Plan ahead by knowing the length of your staircase, the width of the balusters and the spacing of your balusters.
Balusters complete the look of a staircase and help protect anyone from falling from the stairs. Installing balusters is not as hard as it seems and with a few mathematical calculations, some basic tools and an extra set of hands the average do-it-yourself homeowner can complete the project in a weekend.
Things You'll Need
- Wood balusters
- Tape measure
- Stair drill bit
- Baluster bolts
- Carpenter's glue
- 2 2-inch hardwood trim nails
- Wood putty
- Stain or paint
Notice how the balusters have a peg-like end and a flat end. The peg end is the bottom and the flat end is the top of the baluster.

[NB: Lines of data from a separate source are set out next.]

Surrogate-model predictions

ML-r²SCAN+rVV10 gives chromium aluminum carbide (0001) grown on rhombohedral molybdenum disulfide (0001) (remark: this method failed a lab check: work of separation) a work per unit area to separate the interface into two free surfaces of 1.87 J m-2.
ML-r²SCAN+rVV10 gives ScPt3(100) grown on hafnium nitride (100) a work per unit area to separate the interface into two free surfaces of 3.66 J m-2.
ML-r²SCAN+rVV10 gives P21/c Co2Al9(101) on C2/m HgCdO2(100) (remark: this method failed a lab check: work of separation) a work per unit area to separate the interface into two free surfaces of 2.48 J m-2.
ML-r²SCAN+rVV10 predicts that SmSI(0001) grown on germanium(100) has a work per unit area to separate the interface into two free surfaces of 0.22 J m-2.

Surrogate-model predictions

We ran estimated r2SCAN+rVV10 on Ta₂N(0001) [P-31m] on TbMg(100) [Pm-3m] and found that its work of separation is 3.7 J/m².
When Fm-3m ZrN(100) on I4/mcm Zr2Ni(211) is calculated with estimated r2SCAN+rVV10, the work of separation is 3 J/m².
We ran estimated r2SCAN+rVV10 on MnTiO₃(01-12) [R-3] on CdCN₂(01-12) [R-3m] and found that its work of separation is 1 J/m².
We ran estimated r2SCAN+rVV10 on the Pt(111)/W-terminated W₂B(001) (CuAl2 type) interface (remark: this method has passed no lab check, and failed one on pairs that react) and found that its work of separation is 6.2 J/m².
We ran estimated r2SCAN+rVV10 on the Ir(001)/C(111) (diamond structure) interface (remark: this method failed its lab check) and found that its work of separation is 2.9 J/m².
When W(110) [Im-3m] on Hf₅Ge₃(0001) [P6₃/mcm] is calculated with estimated r2SCAN+rVV10, the work of separation is 4.3 J/m².
When I4/mmm In(101) on Cmcm YGe(111) is calculated with estimated r2SCAN+rVV10, the work of separation is 1.3 J/m².
When Ni₂B(101) [I4/mcm] on Ba₂ZnAs₂(110) [Ibam] is calculated with estimated r2SCAN+rVV10 (remark: this method failed a lab check: work of separation), the work of separation is 1.4 J/m².
When Ta₂Si(101) [I4/mcm] on Re(0001) [P6₃/mmc] is calculated with estimated r2SCAN+rVV10, the work of separation is 5 J/m².
We ran estimated r2SCAN+rVV10 on the Pt(111)/Li₂O(110) (antifluorite type) interface (remark: this method failed a lab check: a work of adhesion's change between two substrates) and found that its work of separation is 1.4 J/m².
When Pm-3m SrMg(111) on Pm-3m BaSnO3(110) is calculated with estimated r2SCAN+rVV10 (remark: this method failed a lab check: work of separation), the work of separation is 2.5 J/m².
When the TiN(001)/Al-terminated LiAlO₂(101) (γ-LiAlO2 type) interface is calculated with estimated r2SCAN+rVV10 (remark: this method failed a lab check: a work of adhesion's change between two substrates), the work of separation is 1.2 J/m².
When YPt₃(100) [Pm-3m] on Ba₂Nb₅O₉(001) [P4/mmm] is calculated with estimated r2SCAN+rVV10, the work of separation is 2.6 J/m².
When Ni₃C(01-12) [R-3c] on MgTiO₃(0001) [R-3] is calculated with estimated r2SCAN+rVV10 (remark: this method failed a lab check: work of separation), the work of separation is 2 J/m².
We ran estimated r2SCAN+rVV10 on Fm-3m ThN(111) on Fm-3m La(111) and found that its work of separation is 2.5 J/m².
When Lu(10-10) [P6₃/mmc] on Ta₃N₅(110) [Cmcm] is calculated with estimated r2SCAN+rVV10 (remark: this method failed a lab check: work of separation), the work of separation is 3.9 J/m².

Measure the distance between the bottom of the peg-hole, also called a sill late, in the staircase up to the handrail. Remember to measure twice and cut once to help save yourself time and headaches from incorrect cuts.
Drill holes in your stair tread if you don't yet have holes in which to fit the balusters. You'll need to use the measurements for spacing your balusters from Step 1 to determine where to drill a peg hole for each baluster. Talk to your local home improvement store to find a special stair drill bit that will create a hole and a secondary thread for the baluster bolts.

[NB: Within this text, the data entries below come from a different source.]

Machine-learning estimates, not calculations

Task: estimate the surrogate HSE06 result for La substituting for Al paired with a Cl atom at an interstitial site in θ-Al2O3.
Answer: fixed-charge binding energy (q = -1) 0.69 eV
Machine-learning estimates, not calculations

[ML-DFT-r2SCAN] bixbyite Y2O3 (#206), Co_i diffusion, q=-1: migration barrier = 1.13 eV
[surrogate DFT-r2SCAN] 4H-SiC (#186), diffusion of Si-site vanadium via Si vacancies, q=0: migration barrier = 5.08 eV
[estimated DFT-r2SCAN] tetragonal SrTiO3 (#140), As_i diffusion, q=+5: migration barrier = 1.56 eV
[ML-predicted DFT-r2SCAN] fluorite-type CaF2 (#225), As_i diffusion, q=+1: migration barrier = 1.18 eV
[ML-predicted DFT-r2SCAN] InP (F-43m), C migration by the vacancy mechanism, zinc-blende, on P's site, paired with a vacancy of P, charge -2: migration barrier = 2.08 eV
[estimated DFT-r2SCAN] bixbyite Sc2O3 (#206), As_i diffusion, q=-1: migration barrier = 1.17 eV
[estimated DFT-r2SCAN] ZnSe (F-43m), C migration by the vacancy mechanism, zinc-blende, on Zn's site, paired with a vacancy of Zn, charge 0: migration barrier = 2.16 eV
[ML-DFT-r2SCAN] rhombohedral LaAlO3 (#167), Ta_i diffusion, q=+5: migration barrier = 3.16 eV
[estimated DFT-r2SCAN] bulk 2H-WS2 (#194), P_i diffusion, q=+1: migration barrier = 0.87 eV
[ML-DFT-r2SCAN] rutile GeO2 (#136), Sb_i diffusion, q=+5: migration barrier = 2.08 eV
[ML-DFT-r2SCAN] zircon-type ZrSiO4 (#141), I_i diffusion, q=+1: migration barrier = 0.29 eV
[surrogate DFT-HSE06] polar orthorhombic HfO2 (#29), diffusion of O-site N via O vacancies, q=0: migration barrier = 2.36 eV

Surrogate-model predictions

{"compound": "film of NdZn(110) on K₂S(111)", "method": "ML-predicted r2SCAN+rVV10", "remark": "this method failed a lab check: work of separation", "ideal work of separation (W_sep) [J m-2]": 0.42}
{"compound": "film of Ta(110) on PdGa(100)", "method": "ML-predicted r2SCAN+rVV10", "ideal work of separation (W_sep) [J m-2]": 3.67}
Surrogate-model predictions

| formula | functional | remark | work of separation W_sep [J/m²] |
|---|---|---|---|
| Pm-3m PdCu3(110) on P-31m SrSb2O6(10-12) | ML-estimated r2SCAN+rVV10 | this method failed a lab check: work of separation | 1.59 |
| Ti₂N (210) [P4₂/mnm]/Mo (100) [Im3̄m] interface | ML-estimated r2SCAN+rVV10 | - | 4.63 |
| Ag (110) [Fm3̄m]/ThCl₄ (001) [I4₁/amd] interface | ML-estimated r2SCAN+rVV10 | this method failed a lab check: work of separation | 0.47 |
| Pt (110) [Fm3̄m]/TiSi₂ (111) [Fddd] interface | ML-estimated r2SCAN+rVV10 | - | 4.97 |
Please note that all values here are machine-learned estimates of the indicated method's results, not actual calculations or measurements. Some random noise has been added.

The short answer is that the surrogate HSE06 defect binding energy (pair and separate parts all uncharged, positive means bound) for substitutional Pd on the Ti site next to interstitial C in rutile TiO2 is 2.2 eV.
Evaluating the neutral-pair binding energy (positive when the pair is more stable than its separate neutral parts) for an interstitial Au atom and the Cl_i defect side by side in wurtzite GaN with surrogate HSE06 gives 0.5 eV.
Based on surrogate HSE06, the pair binding energy (neutral charge states, negative if unbound) for the 1NN complex of the Ta interstitial with one H atom in an interstitial position in SiC (P63mc) is estimated at 1.9 eV.
Result for SnO with a single W atom replacing Sn sitting right next to one C atom in place of a host Sn atom (remark: all defects neutral), surrogate HSE06 level, defect-pair binding energy: 1.0 eV.
The surrogate HSE06 functional places the pairwise binding energy for the nearest-neighbour pair of the Pd_Zn substitutional defect and the Zn monovacancy in ZnO (remark: all defects neutral) at about 2.2 eV.
System: B at a site normally held by Ga paired with the F-on-Sb substitution at nearest-neighbour distance in GaSb; functional: surrogate HSE06; defect binding energy (pair and separate parts all uncharged, positive means bound): 0.1 eV.

Surrogate-model predictions

With surrogate r²SCAN+rVV10, we obtain for cubic SrF2(111) covered by hexagonal Pd2Si(0001) (remark: this method failed a lab check: work of separation) a W_sep of 0.5 J m⁻². Calculations on hexagonal Na3As(0001) covered by tetragonal HfO2(100) with surrogate r²SCAN+rVV10 yield a W_sep of 0.8 J m⁻². Calculations on Pnma TiB(001) on Pnma BiCuS2(001) with surrogate r²SCAN+rVV10 (remark: this method failed a lab check: work of separation) yield a W_sep of 3.3 J m⁻². With surrogate r²SCAN+rVV10, we obtain for rhombohedral Ni3Se2(10-11) covered by hexagonal Ru(0001) a W_sep of 2.6 J m⁻².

Create a small hole with a drill in the bottom of each baluster into which you'll place the baluster bolt. After the bolt is secure in the baluster you can screw it into the predrilled hole in the stair tread. If you'd rather not use baluster bolts you can also use construction glue on the peg-end of the baluster to secure the peg in the stair tread.
Attach the baluster to the hand rail with carpenter's glue and two 2-inch hardwood trim nails. Use putty and either matching stain or paint to cover the nail holes once the baluster is attached.
Tips & Warnings
- Mark the depth you need to drill into the stair tread with blue painting tape so you don't drill too deep or too shallow to fit the baluster peg.